Re: [Qemu-devel] [sneak preview] major scsi overhaul
On 11/09/09 21:38, Blue Swirl wrote: As Michael notes, devices have physical address sizes independent of the target platform; a PCI device that supports 64-bit addresses can be plugged into a motherboard that supports 32-bit address bus processors. True. But I think the solution is not to make all buses maximum width, but support multiple buses with width translation in between. I suspect translating between 32 and 64 bit is more complex and more overhead than simply using 64bit all the time. We could improve the compilation system so that on 64 bit hosts the benefit of single size target_phys_addr_t results in compiling the files only once. I think this is already the case.

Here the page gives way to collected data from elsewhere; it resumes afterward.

gaseous ReBr / r²SCAN-D4//PBE0-D3(BJ) (remark: a ground state's spin is unsure; the program warned about an electronic state) / energy of the septet relative to the quintet -39.7 kJ/mol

Calculated properties

We ran r2SCAN on trigonal InB₂P₃ (space group P3m1) and found that its density of electronic states g(E) within roughly 0.2 eV on either side of the Fermi level is 0.197 states/eV per atom. When tetragonal Au₂MgCaSi (space group I4̄m2) is calculated with BEEF-vdW, the density of electronic states g(E) within roughly 0.2 eV on either side of the Fermi level is 0.542 states/eV per atom.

First-principles data

formula	space group	theory	real part ε_1 of the complex permittivity for 633 nm light	ε″(633 nm)
Ir2In3	P-3m1, trigonal	r2SCAN meta-GGA	-1.9	11
Y2RuAg2	I4/mmm	r2SCAN meta-GGA	-3.2	16
Ta3GeB	Cmcm, orthorhombic	r2SCAN meta-GGA	1.7	21
La2MgAs2	P4/mbm	r2SCAN+rVV10	8.3	18
In4Sn4Bi	I4/mmm, tetragonal	r2SCAN meta-GGA	-41	28
Mg6Pt2Sn	Immm, orthorhombic	r2SCAN meta-GGA	-19	17
La4Rh3Si	Pmm2	r2SCAN meta-GGA	-0.03	25
Zr3Ir2PtZn3	P-62m, hexagonal	r2SCAN meta-GGA	4.9	16
BaCa3Zn4	P4/mmm	r2SCAN meta-GGA	-5.8	13
Ta2Mn3Co	R-3m, rhombohedral	r2SCAN meta-GGA	-0.10	32
Y2Pd4In3	Cmce, orthorhombic	r2SCAN meta-GGA	-6.3	13
Sc3NiRh2	P4/mmm, tetragonal	r2SCAN meta-GGA	-4.6	9.4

When building on x86_64 host (both 32bit and 64bit targets) I find the libhw32 directory empty ... cheers, Gerd
Re: [Qemu-devel] [sneak preview] major scsi overhaul
On Sat, Nov 7, 2009 at 1:09 AM, Gerd Hoffmann kra...@redhat.com wrote: Hi, http://repo.or.cz/w/qemu/kraxel.git/shortlog/refs/heads/scsi.v6 What is in there? (1) Reworked scsi data structures. There is a SCSIRequest struct now. (2) Restructed emulation in the scsi-disk driver. (3) New interface for HBA = SCSIDevice interaction: * building on the new SCSIRequest struct. * the silly read_data/write_data ping-pong game is gone. * support for scatter lists and zerocopy I/O is there. Cool. (4) Added support for the new interface to scsi-disk and scsi-generic. (5) Switched esp and usb-storage to the new interface. * fixed usb-storage state engine along the way. And, no, a backport to stable isn't going to happen. With the new interface state tracking is simpler and easier to get right. (6) A bunch of misc fixes and improvements. What needs to be done? (1) Better patch descriptions. (2) Submit patches to the list for review. (3) Switch over lsi to the new interface. (4) Zap old interface, killing tons of dead code. (5) Final cleanups. In general the commits look good, there are many obviously correct cleanups. However, what happens to the DPRINTFs, it looks like they are removed in the process? You are also moving the compilation to Makefile.hw, which is not exactly an improvement. Is this needed because of the QEMUIOVector stuff?